Hey hey,
what I try to do:
I am using the german yellow pages to collect address data from a search keyword. This works pretty well with this sitemap:
URL: https://www.gelbeseiten.de/Suche/arbeitsbühne/Berlin?umkreis=50000
Sitemap:
{"_id":"yellowpages_elements_noexternal","startUrl":["https://www.gelbeseiten.de/Suche/arbeitsbühne/Berlin?umkreis=50000"],"selectors":[{"id":"elements","type":"SelectorElementClick","parentSelectors":["_root"],"selector":"article","multiple":true,"delay":"1000","clickElementSelector":"a.mod-LoadMore--button","clickType":"clickMore","discardInitialElements":"do-not-discard","clickElementUniquenessType":"uniqueText"},{"id":"company","type":"SelectorText","parentSelectors":["elements"],"selector":"h2","multiple":false,"regex":"","delay":0},{"id":"category","type":"SelectorText","parentSelectors":["elements"],"selector":"p.d-inline-block","multiple":false,"regex":"","delay":0},{"id":"address","type":"SelectorText","parentSelectors":["elements"],"selector":"p[data-wipe-name='Adresse']","multiple":false,"regex":"","delay":0},{"id":"phone","type":"SelectorText","parentSelectors":["elements"],"selector":"p.mod-AdresseKompakt__phoneNumber","multiple":false,"regex":"","delay":0},{"id":"homepage","type":"SelectorLink","parentSelectors":["elements"],"selector":"a.contains-icon-homepage","multiple":false,"delay":0},{"id":"email","type":"SelectorText","parentSelectors":["elements"],"selector":"a.contains-icon-email","multiple":false,"regex":"","delay":0}]}
In this search I have 51 hits and after scraping the site I have 51 entries with address data in my CSV. Check. Works.

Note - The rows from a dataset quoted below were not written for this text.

| Crystal | Space group | Case | Functional | Remark | Result |
|---|---|---|---|---|---|
| Pt5Ag3 | Amm2, No. 38 | -1% isotropic strain within the (001) plane | HSE06 | - | density of states N(E) averaged over approximately EF ± 0.2 eV 0.561 states/eV per atom |
| Ta2Mo3 | I4/mmm, No. 139 | - | r2SCAN+SOC | - | density of states N(E) averaged over approximately EF ± 0.2 eV 0.513 states/eV per atom |
| Pd | - | +1.5% isotropic strain within the (111) plane | LAK | - | density of states N(E) averaged over approximately EF ± 0.2 eV 2.318 states/eV per atom; mean Fermi velocity ⟨vF⟩ 2.595 10⁵ m/s; E_strain 3.953 meV atom⁻¹; mean in-plane normal stress in the tension-positive convention 2.425 GPa |
| ordered TiCuGe0.5Si0.5Sb | P-4m2, No. 115 | using the Zr2Cu2GeSiSb2 cell parameters | r2SCAN+SOC | - | density of states N(E) averaged over approximately EF ± 0.2 eV 0.315 states/eV per atom |
| ordered KGaS1.5Se0.5 | R3m, No. 160 | - | r2SCAN+D3(BJ) | - | density of states N(E) averaged over approximately EF ± 0.2 eV 0.561 states/eV per atom |
| SrCaPt4Sb4 | P4mm | +3% biaxial strain in the (001) plane | PBEsol | doubtful | density of states N(E) averaged over approximately EF ± 0.2 eV 0.519 states/eV per atom; E_strain 10.56 meV atom⁻¹ |
| Cu3NiTe4 | P-43m, No. 215 | - | r2SCAN+rVV10 | - | density of states N(E) averaged over approximately EF ± 0.2 eV 0.619 states/eV per atom |
| Cu2CoSn | F-43m, No. 216 | - | PBEsol | - | density of states N(E) averaged over approximately EF ± 0.2 eV 0.683 states/eV per atom; mean Fermi velocity ⟨vF⟩ 4.719 10⁵ m/s |
| ZnFe2Se4 | C2/m, No. 12 | - | optB88-vdW | - | density of states N(E) averaged over approximately EF ± 0.2 eV 0.502 states/eV per atom; spin polarisation near the Fermi level 11.20 %; largest local magnetic moment (spin contribution) 0.953 μ_B |
| Mg3Be2Se3Te2 | R3m | at 4 GPa | r²SCAN | - | density of states N(E) averaged over approximately EF ± 0.2 eV 0.035 states/eV per atom |
| Y2Zr2Rh3 | R-3m, No. 166 | +0.5% isotropic strain within the (0001) plane | PBEsol | - | density of states N(E) averaged over approximately EF ± 0.2 eV 0.679 states/eV per atom; E_strain 0.341 meV atom⁻¹; mean in-plane normal stress in the tension-positive convention 0.647 GPa |
| Ni5Si | P-62m | +2.25% uniaxial strain along [11-20] | r²SCAN | - | density of states N(E) averaged over approximately EF ± 0.2 eV 1.212 states/eV per atom; E_strain 3.457 meV atom⁻¹; tension-positive uniaxial stress 4.788 GPa |
| Mg4Sc5Ni | P4/mmm | +1% uniaxial strain along [001] | OFR2 | - | density of states N(E) averaged over approximately EF ± 0.2 eV 0.944 states/eV per atom |
| CsCl-type CoSi | - | -3% isotropic strain within the (001) plane | WC | - | density of states N(E) averaged over approximately EF ± 0.2 eV 0.539 states/eV per atom; mean Fermi velocity ⟨vF⟩ 3.905 10⁵ m/s; spin polarisation near the Fermi level -11.64 %; largest local magnetic moment (spin contribution) 0.461 μ_B; mean in-plane normal stress in the tension-positive convention -0.306 GPa |
| TiHfCr | Imma, No. 74 | - | LDA | - | density of states N(E) averaged over approximately EF ± 0.2 eV 1.592 states/eV per atom |
| CaLaGaSi | Amm2, No. 38 | - | LDA | - | density of states N(E) averaged over approximately EF ± 0.2 eV 0.485 states/eV per atom; mean Fermi velocity ⟨vF⟩ 2.994 10⁵ m/s |
| InTe | Fm-3m, No. 225 | [110] axis strained uniaxially by +2% | HSE06 | - | density of states N(E) averaged over approximately EF ± 0.2 eV 0.431 states/eV per atom; mean Fermi velocity ⟨vF⟩ 10.55 10⁵ m/s; E_strain 1.786 meV atom⁻¹; tension-positive uniaxial stress 1.148 GPa |
| NbV3Mo2Si2 | Pmm2, No. 25 | - | HSE06 | - | density of states N(E) averaged over approximately EF ± 0.2 eV 0.308 states/eV per atom |
| Mo3Al2 | P4/mbm | - | PBEsol | - | density of states N(E) averaged over approximately EF ± 0.2 eV 0.835 states/eV per atom |
| La4Rh4InPb | C2/m, No. 12 | using the La4Rh4InGa cell parameters | r²SCAN | - | density of states N(E) averaged over approximately EF ± 0.2 eV 0.749 states/eV per atom |
| FeRhCu | P4/nmm | on the lattice of FeRhPd | LDA | - | density of states N(E) averaged over approximately EF ± 0.2 eV 1.183 states/eV per atom; spin polarisation near the Fermi level -14.28 %; largest local magnetic moment (spin contribution) 2.535 μ_B; E_MAE (easy axis > 0) 0.018 meV atom⁻¹; uniaxial magnetocrystalline anisotropy constant Ku (positive for easy axis) 0.217 MJ/m³; local orbital moment on the most magnetic species 0.095 μ_B |
| Mn2CoGe | F-43m, No. 216 | - | r²SCAN | - | density of states N(E) averaged over approximately EF ± 0.2 eV 0.432 states/eV per atom; mean Fermi velocity ⟨vF⟩ 4.341 10⁵ m/s; spin polarisation near the Fermi level -15.18 %; largest local magnetic moment (spin contribution) 3.798 μ_B |
| Y3Hg4Al2 | C2/m | - | LDA | - | density of states N(E) averaged over approximately EF ± 0.2 eV 0.579 states/eV per atom |
| SnSi8C | R3m, No. 160 | [11-20] axis strained uniaxially by -0.8% | GFN1-xTB (tight binding) | - | density of states N(E) averaged over approximately EF ± 0.2 eV 0.146 states/eV per atom |
| NbCo3 | I4/mmm, No. 139 | - | MVS | - | density of states N(E) averaged over approximately EF ± 0.2 eV 1.021 states/eV per atom; mean Fermi velocity ⟨vF⟩ 2.842 10⁵ m/s; spin polarisation near the Fermi level -67.59 %; largest local magnetic moment (spin contribution) 1.284 μ_B |
| CoAg2Cu2 | I4/mmm | -1% biaxial strain in the (001) plane | r²SCAN | - | density of states N(E) averaged over approximately EF ± 0.2 eV 0.395 states/eV per atom; spin polarisation near the Fermi level -27.09 %; largest local magnetic moment (spin contribution) 1.854 μ_B; local orbital moment on the most magnetic species 0.084 μ_B; E_strain 0.708 meV atom⁻¹; mean in-plane normal stress in the tension-positive convention -0.981 GPa |
| HoSeH | P-6m2, No. 187 | - | LDA | not the ground state | density of states N(E) averaged over approximately EF ± 0.2 eV 4.438 states/eV per atom; mean Fermi velocity ⟨vF⟩ 0.252 10⁵ m/s; spin polarisation near the Fermi level -98.52 %; largest local magnetic moment (spin contribution) 3.797 μ_B |
| LaCrC2 | Amm2, No. 38 | P = 2 GPa | PBEsol+SOC | doubtful: the average over energy may be far from the value at the Fermi level itself, and can even change the other way | density of states N(E) averaged over approximately EF ± 0.2 eV 0.386 states/eV per atom |
| LaDyCu2Si2 | P-3m1, No. 164 | - | PBEsol | doubtful | density of states N(E) averaged over approximately EF ± 0.2 eV 1.363 states/eV per atom |
| Ti2Cu3 | I4/mmm, No. 139 | +0.5% isotropic strain within the (001) plane | r²SCAN | - | density of states N(E) averaged over approximately EF ± 0.2 eV 0.541 states/eV per atom; spin polarisation near the Fermi level -17.56 %; largest local magnetic moment (spin contribution) 0.512 μ_B |
| TaIrCoCu | F-43m, No. 216 | - | r²SCAN | - | density of states N(E) averaged over approximately EF ± 0.2 eV 0.339 states/eV per atom; mean Fermi velocity ⟨vF⟩ 3.181 10⁵ m/s; Hill shear modulus 63.20 GPa; Hill-averaged Young's modulus 175.3 GPa; second-order elastic constant C11 283.5 GPa; second-order elastic constant C12 244.3 GPa |
| AgTi4 | R-3m, No. 166 | using the AgAl4 cell parameters | r²SCAN | - | density of states N(E) averaged over approximately EF ± 0.2 eV 1.163 states/eV per atom |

But I want more. While scraping I want to enter the every homepage from every hit and try to get informations about social media accounts (facebook, twitter, linkedin etc...). To do so I just add a link selector "a[href*="facebook.com"] as child from the link selector homepage (as seen in the following sitemap):
Url: https://www.gelbeseiten.de/Suche/arbeitsbühne/Berlin?umkreis=50000
Sitemap:
{"_id":"yellowpages_elements_external","startUrl":["https://www.gelbeseiten.de/Suche/arbeitsbühne/Berlin?umkreis=50000"],"selectors":[{"id":"elements","type":"SelectorElementClick","parentSelectors":["_root"],"selector":"article","multiple":true,"delay":"1000","clickElementSelector":"a.mod-LoadMore--button","clickType":"clickMore","discardInitialElements":"do-not-discard","clickElementUniquenessType":"uniqueText"},{"id":"company","type":"SelectorText","parentSelectors":["elements"],"selector":"h2","multiple":false,"regex":"","delay":0},{"id":"category","type":"SelectorText","parentSelectors":["elements"],"selector":"p.d-inline-block","multiple":false,"regex":"","delay":0},{"id":"address","type":"SelectorText","parentSelectors":["elements"],"selector":"p[data-wipe-name='Adresse']","multiple":false,"regex":"","delay":0},{"id":"phone","type":"SelectorText","parentSelectors":["elements"],"selector":"p.mod-AdresseKompakt__phoneNumber","multiple":false,"regex":"","delay":0},{"id":"homepage","type":"SelectorLink","parentSelectors":["elements"],"selector":"a.contains-icon-homepage","multiple":false,"delay":0},{"id":"email","type":"SelectorText","parentSelectors":["elements"],"selector":"a.contains-icon-email","multiple":false,"regex":"","delay":0},{"id":"get_facebook","type":"SelectorLink","parentSelectors":["homepage"],"selector":"a[href*="facebook.com"]","multiple":false,"delay":0}]}
Now things happen that I don't understand: I see the scraper is visiting all external sites in the popup but I end up with just around 30 scraping results. And if I restart this scraping job I even get different results if I execute the exact same job a second time (a few minutes after)...
Can anyone please help?